• _What the exercise asks_: In the forum post, which file system did the writer choose for the tracing infrastructure's interface?

Hi, I'm the "Google kernel contributor" that this article is about.
Let me introduce myself. I'm Steven Rostedt (some people jokingly say 'Roasted' which started when I was in third grade. I sometimes use the term myself).
tl;dr; Google had very little to do with the email thread. I didn't copy a function that I didn't understand but it was overkill for my use case which is why Linus said I didn't understand it. Linus was having a bad week when a bug report came in on my code.
Sorry for the long post. Most people will not read this and I'm fine with that. The article will be forgotten in a month but lives forever. I wanted my response to live with it. For the few of you that care about the background, including why Linus blew up, feel free to continue.
My background. I started Linux kernel development while working on my Masters in 1998. I fell in love with doing it, and sought out work as a kernel developer. In 2001, I landed a job at TimeSys porting their version of the Linux kernel to embedded boards. In 2003, I became a contractor focusing on using Linux in real time environments. In 2006, I joined Red Hat and helped them create their Real Time Linux offerings. In 2017, I left Red Hat and joined VMware as I was asked to help them "Convert an Open Source hostile company into an Open Source friendly one". I was mostly there to consult on how to interact with the open source communities and where we made the policy that any change to an open source project must benefit the community and not just the company. About 20% of my time was to consult the company and 80% was to continue my upstream contributions. After 5 years with VMware, my contributions were becoming less relevant to the company, so I left in 2022 and joined Google to work on ChromeOS where I help improve performance on their low end Chromebooks. Basically, I work to improve the laptops your kids use in school.
In 2008 (at Red Hat), I wrote the tracing infrastructure (aka ftrace) of the Linux kernel. As my heart has always been with embedded development I wanted the tracing infrastructure to easily be used on embedded devices. I chose to use a file system base interface that was functional with nothing more than BusyBox (a simple embedded shell). My kernel expertise is with the scheduler, interrupts, real-time, a bit of memory management and obviously tracing. I've never worked much in the file system management layer. At the time, I decided to use the debugfs file system (/sys/kernel/debug) as it was the easiest to implement. I added a directory there (/sys/kernel/debug/tracing) to interact with my infrastructure. I've been thanked several times by the embedded community for making the interface so simple to use, including by the lead of Ingenuity, the Mars helicopter, as my code was heavily used in debugging it, My scheduler work happens to be on the helicopter too, so I know that my code was running (and flying) on Mars! ;-)

• _Record set_:
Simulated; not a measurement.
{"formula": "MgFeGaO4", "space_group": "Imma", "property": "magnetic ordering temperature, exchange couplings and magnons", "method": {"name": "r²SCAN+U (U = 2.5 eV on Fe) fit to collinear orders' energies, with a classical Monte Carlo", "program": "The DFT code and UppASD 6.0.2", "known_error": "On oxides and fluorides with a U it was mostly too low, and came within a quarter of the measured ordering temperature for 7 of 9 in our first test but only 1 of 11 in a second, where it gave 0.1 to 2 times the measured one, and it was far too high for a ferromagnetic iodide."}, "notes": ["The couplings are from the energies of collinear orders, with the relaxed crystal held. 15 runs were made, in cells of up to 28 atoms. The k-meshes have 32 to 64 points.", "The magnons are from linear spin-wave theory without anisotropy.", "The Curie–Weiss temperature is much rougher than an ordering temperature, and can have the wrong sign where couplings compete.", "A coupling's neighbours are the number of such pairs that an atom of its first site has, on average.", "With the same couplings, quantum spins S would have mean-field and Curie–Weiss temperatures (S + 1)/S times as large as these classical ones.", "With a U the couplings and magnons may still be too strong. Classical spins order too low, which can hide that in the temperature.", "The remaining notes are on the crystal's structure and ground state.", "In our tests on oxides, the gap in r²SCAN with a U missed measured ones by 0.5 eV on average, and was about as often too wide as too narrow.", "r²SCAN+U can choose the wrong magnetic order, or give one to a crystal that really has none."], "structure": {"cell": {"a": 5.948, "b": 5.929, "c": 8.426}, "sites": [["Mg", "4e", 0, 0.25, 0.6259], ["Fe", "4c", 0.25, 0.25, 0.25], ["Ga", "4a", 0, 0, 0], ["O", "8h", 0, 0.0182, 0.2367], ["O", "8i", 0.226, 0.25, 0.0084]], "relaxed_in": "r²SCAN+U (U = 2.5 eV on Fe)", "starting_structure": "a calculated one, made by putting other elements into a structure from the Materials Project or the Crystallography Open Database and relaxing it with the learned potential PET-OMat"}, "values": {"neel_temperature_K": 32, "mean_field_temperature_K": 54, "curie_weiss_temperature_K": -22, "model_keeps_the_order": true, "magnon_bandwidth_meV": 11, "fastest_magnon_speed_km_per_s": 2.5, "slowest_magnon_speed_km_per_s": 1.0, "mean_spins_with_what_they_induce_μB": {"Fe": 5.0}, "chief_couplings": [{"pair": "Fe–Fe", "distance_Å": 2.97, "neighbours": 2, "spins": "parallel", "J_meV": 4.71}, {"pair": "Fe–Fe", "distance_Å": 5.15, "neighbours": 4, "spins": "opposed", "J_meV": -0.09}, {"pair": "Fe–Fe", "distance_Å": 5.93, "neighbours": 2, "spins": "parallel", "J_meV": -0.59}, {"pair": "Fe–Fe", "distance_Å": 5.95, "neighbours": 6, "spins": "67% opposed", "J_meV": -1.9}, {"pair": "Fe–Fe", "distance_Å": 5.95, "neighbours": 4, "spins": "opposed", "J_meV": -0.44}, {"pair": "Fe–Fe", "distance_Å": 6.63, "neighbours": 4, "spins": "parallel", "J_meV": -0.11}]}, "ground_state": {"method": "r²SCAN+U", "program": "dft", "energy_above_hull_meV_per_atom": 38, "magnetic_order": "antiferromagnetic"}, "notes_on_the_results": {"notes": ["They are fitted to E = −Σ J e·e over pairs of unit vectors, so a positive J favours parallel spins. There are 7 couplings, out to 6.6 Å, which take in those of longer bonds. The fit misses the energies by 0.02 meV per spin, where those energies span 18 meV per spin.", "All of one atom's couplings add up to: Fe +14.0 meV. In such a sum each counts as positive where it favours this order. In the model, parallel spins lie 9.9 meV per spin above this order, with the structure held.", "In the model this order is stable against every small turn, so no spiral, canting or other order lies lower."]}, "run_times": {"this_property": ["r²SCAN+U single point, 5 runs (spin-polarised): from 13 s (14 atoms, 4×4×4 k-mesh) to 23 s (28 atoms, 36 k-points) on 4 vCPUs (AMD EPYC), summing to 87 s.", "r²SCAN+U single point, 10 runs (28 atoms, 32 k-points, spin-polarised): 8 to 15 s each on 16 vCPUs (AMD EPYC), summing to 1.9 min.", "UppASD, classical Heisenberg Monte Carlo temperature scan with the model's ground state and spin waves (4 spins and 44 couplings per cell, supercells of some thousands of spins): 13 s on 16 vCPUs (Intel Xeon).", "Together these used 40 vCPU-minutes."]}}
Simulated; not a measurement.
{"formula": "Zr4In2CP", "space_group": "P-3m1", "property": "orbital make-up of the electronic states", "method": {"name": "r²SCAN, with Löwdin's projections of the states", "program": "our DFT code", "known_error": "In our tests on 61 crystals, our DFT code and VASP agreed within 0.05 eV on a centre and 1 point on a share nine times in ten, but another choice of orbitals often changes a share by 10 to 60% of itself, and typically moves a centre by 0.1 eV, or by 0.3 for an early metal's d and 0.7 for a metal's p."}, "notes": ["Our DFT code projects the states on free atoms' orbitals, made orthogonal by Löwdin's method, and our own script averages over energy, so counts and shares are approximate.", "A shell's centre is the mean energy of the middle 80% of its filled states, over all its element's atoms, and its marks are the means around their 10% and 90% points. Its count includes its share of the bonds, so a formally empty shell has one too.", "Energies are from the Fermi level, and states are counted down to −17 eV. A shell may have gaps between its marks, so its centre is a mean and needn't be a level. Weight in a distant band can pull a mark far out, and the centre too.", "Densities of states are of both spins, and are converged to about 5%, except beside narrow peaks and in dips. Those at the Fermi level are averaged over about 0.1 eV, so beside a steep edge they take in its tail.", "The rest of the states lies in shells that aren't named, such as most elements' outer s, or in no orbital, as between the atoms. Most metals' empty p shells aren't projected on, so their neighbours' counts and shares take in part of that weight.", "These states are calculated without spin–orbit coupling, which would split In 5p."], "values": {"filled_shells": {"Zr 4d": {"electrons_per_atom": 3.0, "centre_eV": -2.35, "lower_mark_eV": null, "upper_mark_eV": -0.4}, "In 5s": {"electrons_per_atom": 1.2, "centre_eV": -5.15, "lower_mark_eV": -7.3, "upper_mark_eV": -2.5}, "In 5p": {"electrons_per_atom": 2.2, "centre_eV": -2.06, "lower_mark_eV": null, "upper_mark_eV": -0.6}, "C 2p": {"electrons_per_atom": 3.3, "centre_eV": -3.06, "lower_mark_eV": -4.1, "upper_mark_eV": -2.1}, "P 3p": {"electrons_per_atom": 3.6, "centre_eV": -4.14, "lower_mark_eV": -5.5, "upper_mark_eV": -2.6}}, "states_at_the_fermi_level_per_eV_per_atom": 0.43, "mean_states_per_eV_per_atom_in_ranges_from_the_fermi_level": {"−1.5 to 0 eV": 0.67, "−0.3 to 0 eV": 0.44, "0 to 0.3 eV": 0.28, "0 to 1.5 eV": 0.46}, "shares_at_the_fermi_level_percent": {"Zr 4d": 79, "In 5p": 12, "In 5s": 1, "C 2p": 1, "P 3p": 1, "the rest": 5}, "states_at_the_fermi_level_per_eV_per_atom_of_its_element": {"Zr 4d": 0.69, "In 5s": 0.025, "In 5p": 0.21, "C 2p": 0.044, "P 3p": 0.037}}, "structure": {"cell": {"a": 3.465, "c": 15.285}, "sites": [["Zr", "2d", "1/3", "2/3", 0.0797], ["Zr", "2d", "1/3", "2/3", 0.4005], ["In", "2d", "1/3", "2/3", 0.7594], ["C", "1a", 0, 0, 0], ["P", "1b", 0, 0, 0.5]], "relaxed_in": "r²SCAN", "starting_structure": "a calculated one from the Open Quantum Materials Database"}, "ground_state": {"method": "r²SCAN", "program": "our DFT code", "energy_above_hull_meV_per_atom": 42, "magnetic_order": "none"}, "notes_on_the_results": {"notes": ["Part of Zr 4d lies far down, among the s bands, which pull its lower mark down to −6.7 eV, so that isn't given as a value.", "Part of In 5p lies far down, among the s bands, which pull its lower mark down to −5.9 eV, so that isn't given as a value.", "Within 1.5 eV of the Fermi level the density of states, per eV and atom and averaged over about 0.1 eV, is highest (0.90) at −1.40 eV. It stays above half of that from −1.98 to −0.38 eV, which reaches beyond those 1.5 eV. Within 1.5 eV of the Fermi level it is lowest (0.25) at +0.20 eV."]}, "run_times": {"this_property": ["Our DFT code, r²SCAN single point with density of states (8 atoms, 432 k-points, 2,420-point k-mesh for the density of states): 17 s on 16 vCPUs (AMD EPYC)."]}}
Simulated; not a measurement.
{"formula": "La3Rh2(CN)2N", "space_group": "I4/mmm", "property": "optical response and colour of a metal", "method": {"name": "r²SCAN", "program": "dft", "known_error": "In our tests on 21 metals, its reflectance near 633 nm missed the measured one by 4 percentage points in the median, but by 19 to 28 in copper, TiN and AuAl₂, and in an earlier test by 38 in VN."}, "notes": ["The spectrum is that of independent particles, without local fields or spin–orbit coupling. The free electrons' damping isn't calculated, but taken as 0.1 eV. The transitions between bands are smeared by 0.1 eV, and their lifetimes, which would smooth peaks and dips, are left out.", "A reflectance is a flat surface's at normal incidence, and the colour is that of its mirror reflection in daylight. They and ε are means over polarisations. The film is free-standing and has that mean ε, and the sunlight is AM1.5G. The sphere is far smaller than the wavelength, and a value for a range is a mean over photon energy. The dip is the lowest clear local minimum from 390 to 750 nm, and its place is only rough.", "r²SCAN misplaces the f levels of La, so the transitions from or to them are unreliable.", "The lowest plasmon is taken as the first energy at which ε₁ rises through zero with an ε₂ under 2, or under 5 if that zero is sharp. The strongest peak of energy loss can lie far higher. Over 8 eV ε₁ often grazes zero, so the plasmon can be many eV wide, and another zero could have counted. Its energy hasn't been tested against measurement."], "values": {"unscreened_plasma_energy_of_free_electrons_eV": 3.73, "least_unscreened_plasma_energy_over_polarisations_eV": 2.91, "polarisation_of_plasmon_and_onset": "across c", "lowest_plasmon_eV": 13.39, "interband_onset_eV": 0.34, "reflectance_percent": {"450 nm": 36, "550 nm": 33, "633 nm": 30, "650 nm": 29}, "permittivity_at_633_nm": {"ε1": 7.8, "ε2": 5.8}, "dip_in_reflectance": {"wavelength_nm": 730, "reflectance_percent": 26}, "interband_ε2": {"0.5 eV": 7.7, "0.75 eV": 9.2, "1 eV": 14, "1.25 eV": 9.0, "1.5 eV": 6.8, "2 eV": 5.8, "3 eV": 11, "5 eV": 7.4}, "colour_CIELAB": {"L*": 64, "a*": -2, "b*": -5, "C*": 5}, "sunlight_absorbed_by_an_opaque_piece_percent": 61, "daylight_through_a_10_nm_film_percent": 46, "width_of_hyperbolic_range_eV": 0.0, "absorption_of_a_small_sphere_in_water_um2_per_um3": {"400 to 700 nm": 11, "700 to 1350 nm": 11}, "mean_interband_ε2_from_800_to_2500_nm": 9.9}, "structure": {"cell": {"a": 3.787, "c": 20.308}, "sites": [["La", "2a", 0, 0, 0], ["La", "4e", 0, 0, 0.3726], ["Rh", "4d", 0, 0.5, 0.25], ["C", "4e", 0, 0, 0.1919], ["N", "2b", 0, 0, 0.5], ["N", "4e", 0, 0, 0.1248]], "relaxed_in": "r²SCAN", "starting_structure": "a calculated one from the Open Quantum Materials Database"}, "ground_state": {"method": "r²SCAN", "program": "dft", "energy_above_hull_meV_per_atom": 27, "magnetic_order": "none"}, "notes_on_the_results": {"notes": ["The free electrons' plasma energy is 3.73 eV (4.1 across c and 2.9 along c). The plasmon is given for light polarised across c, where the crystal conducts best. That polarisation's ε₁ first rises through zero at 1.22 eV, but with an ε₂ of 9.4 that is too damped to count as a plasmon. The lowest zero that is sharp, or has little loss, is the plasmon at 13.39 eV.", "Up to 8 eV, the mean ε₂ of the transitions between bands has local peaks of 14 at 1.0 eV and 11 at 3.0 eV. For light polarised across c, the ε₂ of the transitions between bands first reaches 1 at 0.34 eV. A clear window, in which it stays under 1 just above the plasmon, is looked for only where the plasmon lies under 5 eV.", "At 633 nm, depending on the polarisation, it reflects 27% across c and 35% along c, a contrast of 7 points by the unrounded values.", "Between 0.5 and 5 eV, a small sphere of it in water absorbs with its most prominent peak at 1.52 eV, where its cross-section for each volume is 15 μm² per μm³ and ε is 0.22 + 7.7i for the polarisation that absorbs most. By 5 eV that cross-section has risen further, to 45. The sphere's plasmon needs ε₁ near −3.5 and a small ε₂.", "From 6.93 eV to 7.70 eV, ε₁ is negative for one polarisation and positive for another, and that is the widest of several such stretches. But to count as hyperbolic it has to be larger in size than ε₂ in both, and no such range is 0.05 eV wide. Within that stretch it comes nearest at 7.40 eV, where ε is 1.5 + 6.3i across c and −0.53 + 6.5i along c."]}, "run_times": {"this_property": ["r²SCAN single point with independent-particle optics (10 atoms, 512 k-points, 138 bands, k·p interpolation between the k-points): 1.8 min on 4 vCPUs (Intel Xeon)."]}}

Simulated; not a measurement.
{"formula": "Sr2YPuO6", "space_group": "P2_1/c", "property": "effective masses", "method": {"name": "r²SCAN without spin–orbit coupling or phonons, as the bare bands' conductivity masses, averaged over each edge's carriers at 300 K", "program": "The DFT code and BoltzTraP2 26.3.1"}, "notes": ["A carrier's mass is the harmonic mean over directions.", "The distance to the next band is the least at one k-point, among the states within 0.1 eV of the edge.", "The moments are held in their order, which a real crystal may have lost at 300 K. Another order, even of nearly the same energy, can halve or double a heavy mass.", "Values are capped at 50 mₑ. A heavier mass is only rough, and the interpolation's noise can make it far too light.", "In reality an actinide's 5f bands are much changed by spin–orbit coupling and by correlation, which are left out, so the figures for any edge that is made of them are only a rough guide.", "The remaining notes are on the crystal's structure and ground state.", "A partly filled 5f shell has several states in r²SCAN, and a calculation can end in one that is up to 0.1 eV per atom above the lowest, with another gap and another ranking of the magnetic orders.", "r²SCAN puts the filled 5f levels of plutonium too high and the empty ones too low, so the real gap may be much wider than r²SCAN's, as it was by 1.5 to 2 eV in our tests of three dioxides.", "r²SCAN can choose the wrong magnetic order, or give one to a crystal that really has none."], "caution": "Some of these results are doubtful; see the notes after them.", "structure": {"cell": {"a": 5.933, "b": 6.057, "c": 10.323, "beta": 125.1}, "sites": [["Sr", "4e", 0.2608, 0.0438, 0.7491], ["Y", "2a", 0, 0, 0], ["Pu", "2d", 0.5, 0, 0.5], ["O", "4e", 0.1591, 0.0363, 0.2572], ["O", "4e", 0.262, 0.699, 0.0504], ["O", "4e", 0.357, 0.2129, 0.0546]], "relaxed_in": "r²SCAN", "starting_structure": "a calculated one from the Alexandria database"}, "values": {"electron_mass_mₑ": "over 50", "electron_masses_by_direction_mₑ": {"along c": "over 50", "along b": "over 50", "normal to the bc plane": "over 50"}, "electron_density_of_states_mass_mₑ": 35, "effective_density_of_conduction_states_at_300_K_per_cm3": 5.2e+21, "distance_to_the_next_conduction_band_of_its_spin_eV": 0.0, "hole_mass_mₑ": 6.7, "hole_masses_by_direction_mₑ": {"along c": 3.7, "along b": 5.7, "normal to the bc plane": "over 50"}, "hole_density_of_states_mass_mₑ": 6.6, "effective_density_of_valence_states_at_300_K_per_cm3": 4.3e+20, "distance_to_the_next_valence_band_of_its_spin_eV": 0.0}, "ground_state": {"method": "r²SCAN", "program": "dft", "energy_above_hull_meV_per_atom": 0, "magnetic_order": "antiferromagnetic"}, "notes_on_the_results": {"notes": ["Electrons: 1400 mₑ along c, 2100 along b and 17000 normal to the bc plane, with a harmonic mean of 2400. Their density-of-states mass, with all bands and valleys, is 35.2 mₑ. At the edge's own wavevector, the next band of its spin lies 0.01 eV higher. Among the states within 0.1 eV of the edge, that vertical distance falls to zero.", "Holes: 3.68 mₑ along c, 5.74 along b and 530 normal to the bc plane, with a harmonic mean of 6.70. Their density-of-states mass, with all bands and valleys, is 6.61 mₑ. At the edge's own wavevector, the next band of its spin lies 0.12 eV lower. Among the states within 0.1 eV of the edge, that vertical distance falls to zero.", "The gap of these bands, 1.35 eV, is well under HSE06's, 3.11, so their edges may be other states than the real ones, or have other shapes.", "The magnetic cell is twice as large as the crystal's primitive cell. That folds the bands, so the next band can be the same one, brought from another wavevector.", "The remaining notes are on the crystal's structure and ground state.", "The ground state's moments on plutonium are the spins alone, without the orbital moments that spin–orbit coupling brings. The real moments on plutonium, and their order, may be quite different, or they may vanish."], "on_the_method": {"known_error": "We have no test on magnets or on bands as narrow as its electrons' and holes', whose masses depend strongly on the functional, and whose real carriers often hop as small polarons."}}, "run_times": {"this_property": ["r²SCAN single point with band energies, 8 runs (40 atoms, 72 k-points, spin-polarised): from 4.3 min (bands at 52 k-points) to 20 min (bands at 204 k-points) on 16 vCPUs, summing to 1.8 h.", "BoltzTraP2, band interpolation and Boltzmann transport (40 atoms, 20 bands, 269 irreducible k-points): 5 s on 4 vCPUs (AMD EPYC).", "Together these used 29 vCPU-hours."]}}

• _Written answer_: The debugfs file system (/sys/kernel/debug).